The Lozano court provides a careful discussion of California case law on the spontaneous statement exception. Ultimately, the court placed great emphasis on the length of time that had passed between the events and the statement—more than five years—placing this case outside the range established for spontaneous statements in prior cases, where the intervals between event and statement were hours or days. And the decision helpfully clarifies that a trial court may consider inadmissible and testimonial statements when determining the admissibility of a different statement. (Id. at *9.)

Still, the reader may come away from this decision unsure about how an exception that requires lawyers and courts to determine, among other things, whether “nervous excitement may be supposed still to dominate and the reflective powers to be yet in abeyance” will be predictably applied.

As noted in past editions in this column and by other legal commentators, the welter of exceptions to the Rule against Hearsay—besides resembling something from the old boardgame Mousetrap (Glass, M., Barlow, G. & Kramer, H. (1963) Mousetrap [Board game] Hasbro)—tends to include many exceptions that appear to have been handed down from long ago through the common law as a form of folk wisdom. The exceptions for dying declarations, spontaneous statements, etc. are not, it’s probably safe to say, empirically or scientifically supported exceptions. But beyond that, requiring as they do, lawyers and courts to examine whether “nervous excitement” “still . . . dominate[d]” at the time of a statement or whether a statement was made “under a sense of immediately impending death,” these exceptions often draw lawyers and courts into areas far from the statutory and case analysis in which they are chiefly trained.

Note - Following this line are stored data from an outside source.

Q: What does r²SCAN give for a thallium atom occupying a lead lattice site (TlPb) in hexagonal CsPbCO3F in P-6m2 (1 in 6) (remark: doubtful: the cell's symmetry or starting geometry may have kept it from a lower structure)?
A: The avg. dopant–NN distance (8 neighbors) is 2.683 Å.

Q: What does r²SCAN give for an iridium atom occupying a lead lattice site (IrPb) in tetragonal PbSe2 (lead diselenide) in I4/mcm (1 in 8)?
A: The avg. dopant–NN distance (8 neighbors) is 2.857 Å and the change in average atomic volume is -1.484 %.

Task: estimate the r²SCAN result for an arsenic atom occupying a tellurium lattice site (AsTe) in cubic Li8TeS3 in Pm-3m (1 in 4) (remark: doubtful).
Answer: avg. dopant–NN distance (8 neighbors) 2.558 Å

Q: What does r²SCAN give for a copper atom occupying a nickel lattice site (CuNi) in tetragonal Y3Pt2Ni in P4/mmm (11.1% Cu) (remark: doubtful: the k-mesh, or the interpolation on it, may be too coarse)?
A: The avg. dopant–NN distance (8 neighbors) is 2.995 Å and the change in average atomic volume is 0.258 %.

Task: estimate the r²SCAN result for Cd substituting for Tl in TlHgCl3 in Pnma (1 in 8) (remark: doubtful: the result may have an error that comes from the set-up or the analysis).
Answer: avg. dopant–NN distance (8 neighbors) 3.084 Å

Task: estimate the r²SCAN result for a cadmium atom occupying a silicon lattice site (CdSi) in tetragonal Pt2Si (diplatinum silicide) in I4/mmm (1 in 8).
Answer: avg. dopant–NN distance (8 neighbors) 2.639 Å

Task: estimate the r²SCAN result for Li substituting for Au in La6AuGa in C2/m (1 in 4).
Answer: avg. dopant–NN distance (8 neighbors) 3.340 Å

Task: estimate the r²SCAN result for a niobium atom occupying a gold lattice site (NbAu) in purple plague (AuAl2) in Fm-3m (1 in 8).
Answer: avg. dopant–NN distance (8 neighbors) 2.720 Å and change in average atomic volume 1.569 %

Task: estimate the r²SCAN result for Lu substituting for Pt in half-Heusler TiPtGe in F-43m (12.5% Lu) (remark: doubtful: the cells may differ in a second way, such as a distortion that only some of them made, so their differences needn't come from the stated change).
Answer: avg. dopant–NN distance (8 neighbors) 2.916 Å and change in average atomic volume 0.523 %

Q: What does PBEsol give for Mg substituting for Co in Heusler FeCo2Ge in Fm-3m (25% Mg)?
A: The avg. dopant–NN distance (8 neighbors) is 2.617 Å and the change in average atomic volume is 5.909 %.

Q: What does r2SCAN+D3(BJ) give for a vanadium atom occupying a niobium lattice site in triclinic NbReS4 in P-1 (1 in 6)?
A: The avg. dopant–NN distance (8 neighbors) is 2.489 Å.

Task: estimate the r²SCAN result for a rhodium atom occupying a lead lattice site (RhPb) in tetragonal perovskite PTO (1 in 8) (remark: doubtful: a label or description may not fit the structure that was computed).
Answer: avg. dopant–NN distance (8 neighbors) 2.440 Å

Q: What does r²SCAN give for a chromium atom occupying a cobalt lattice site (CrCo) in CaF2-type cobalt disilicide (1 in 8)?
A: The avg. dopant–NN distance (8 neighbors) is 2.428 Å and the change in average atomic volume is 1.437 %.

Task: estimate the r²SCAN result for Mn substituting for Zn in Cu6ZnO8 in Fm-3m (1 in 4).
Answer: avg. dopant–NN distance (8 neighbors) 2.165 Å

Task: estimate the r²SCAN result for a tantalum atom occupying a nickel lattice site (TaNi) in cubic NiSi2 (nickel disilicide) in Fm-3m (1 in 8).
Answer: avg. dopant–NN distance (8 neighbors) 2.517 Å and change in average atomic volume 4.707 %

Task: estimate the r²SCAN result for Ti substituting for Sc (next to 4 Pt and 4 Rh) in Sc3Rh2Pt in P4/mmm (16.7% Ti).
Answer: avg. dopant–NN distance (8 neighbors) 2.749 Å and change in average atomic volume -1.804 %

Task: estimate the r²SCAN result for Ni substituting for Pd in Pd2AgSn in Fm-3m (25% Ni).
Answer: avg. dopant–NN distance (8 neighbors) 2.729 Å and change in average atomic volume -3.169 %

Q: What does r²SCAN give for Sc substituting for Pb in Pb3Ga3Ge2SbO14 in P321 (1 in 6)?
A: The avg. dopant–NN distance (8 neighbors) is 2.432 Å and the change in average atomic volume is -0.309 %.

Q: What does PBEsol give for a cadmium atom occupying a strontium lattice site (CdSr) (8-fold site) in orthorhombic SrHfO3 (strontium hafnate) in Cmcm (1 in 8) (remark: doubtful: the cell's symmetry or starting geometry may have kept it from a lower structure)?
A: The avg. dopant–NN distance (8 neighbors) is 2.638 Å and the change in average atomic volume is -0.834 %.

Task: estimate the r²SCAN result for a palladium atom occupying an yttrium lattice site (PdY) in orthorhombic YNiO3 (yttrium nickelate) in Pnma (1 in 8) (remark: doubtful: the result may have an error that comes from the set-up or the analysis).
Answer: avg. dopant–NN distance (8 neighbors) 2.340 Å

Task: estimate the PBEsol result for a palladium atom occupying a niobium lattice site (PdNb) in monoclinic NbTe4 (niobium tetratelluride) in C2/c (1 in 6).
Answer: avg. dopant–NN distance (8 neighbors) 2.994 Å and change in average atomic volume 2.425 %

Q: What does PBEsol give for a tantalum atom occupying a cobalt lattice site (TaCo) in L21 TiCo2Al (25% Ta)?
A: The avg. dopant–NN distance (8 neighbors) is 2.740 Å and the change in average atomic volume is 10.78 %.

Task: estimate the HSE06 result for Re substituting for Sr in scheelite-type SrMoO4 in I41/a (1 in 4).
Answer: avg. dopant–NN distance (8 neighbors) 2.410 Å and change in average atomic volume -8.817 %

Task: estimate the r²SCAN result for Ta substituting for Ca (8-fold site) in Ca3Ir2Si4 in C2/m (1 in 9).
Answer: avg. dopant–NN distance (8 neighbors) 2.748 Å and change in average atomic volume -1.161 %

Q: What does PBEsol give for a zirconium atom occupying a hafnium lattice site (ZrHf) in tetragonal Hf2FeIr2CuGa2 in P-4m2 (25% Zr)?
A: The avg. dopant–NN distance (8 neighbors) is 2.691 Å and the change in average atomic volume is 0.410 %.

Task: estimate the HSE06+D3 result for a magnesium atom occupying a hafnium lattice site (MgHf) in monoclinic HfS3 (hafnium trisulfide) in P21/m (12.5% Mg) (remark: doubtful: the cells may be in different spin or electronic states, so their differences needn't come from the stated change).
Answer: avg. dopant–NN distance (8 neighbors) 2.763 Å and change in average atomic volume 1.649 %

And, just as a further question, what kind of legal standards are these hearsay rules and exceptions? They are not the kind of positive law intended to regulate conduct: The general public is not generally going around conforming their conduct with the Rule against Hearsay and its various exceptions in mind. These are rules and exceptions developed over time to try to create a kind of imagined or idealized epistemic hygiene, allowing in statements deemed sufficiently “reliable” for consideration by a jury—for various and often unrelated justifications. (See, e.g., Ronald J. Allen and Brian Leiter, Naturalized Epistemology and the Law of Evidence, 87 Va. L. Rev. 1491, 1503-04 (2001) [discussing the “epistemic paternalism” involved in the design of the rules of evidence].)

We have adopted exceptions like the spontaneous statement exception probably for no better reason than because they are old and hoary. (This is where one inserts Holmes’s quote about a page of history being worth a volume of logic in the law.) But do these exceptions make sense? They can be difficult for courts to apply consistently, as they are often couched in vague, outdated language and require attempts to divine inner mental and emotional states.

Again, as a state trial court judge in Glendale, I can offer no grand proposal for an overhaul of our current hearsay regime, but it’s worth noting the difficulties produced by the unwieldy apparatus of the Hearsay-Industrial Complex the law has built up over the years. The Lozano decision seems, to this reader, to be an example of a court working hard to synthesize and draw consistent principles from a body of case law built up around a somewhat nebulous legal standard. It’s probably unreasonable to regularly expect consistency and clarity from such a project. Of course, the same could be said about many areas of the law.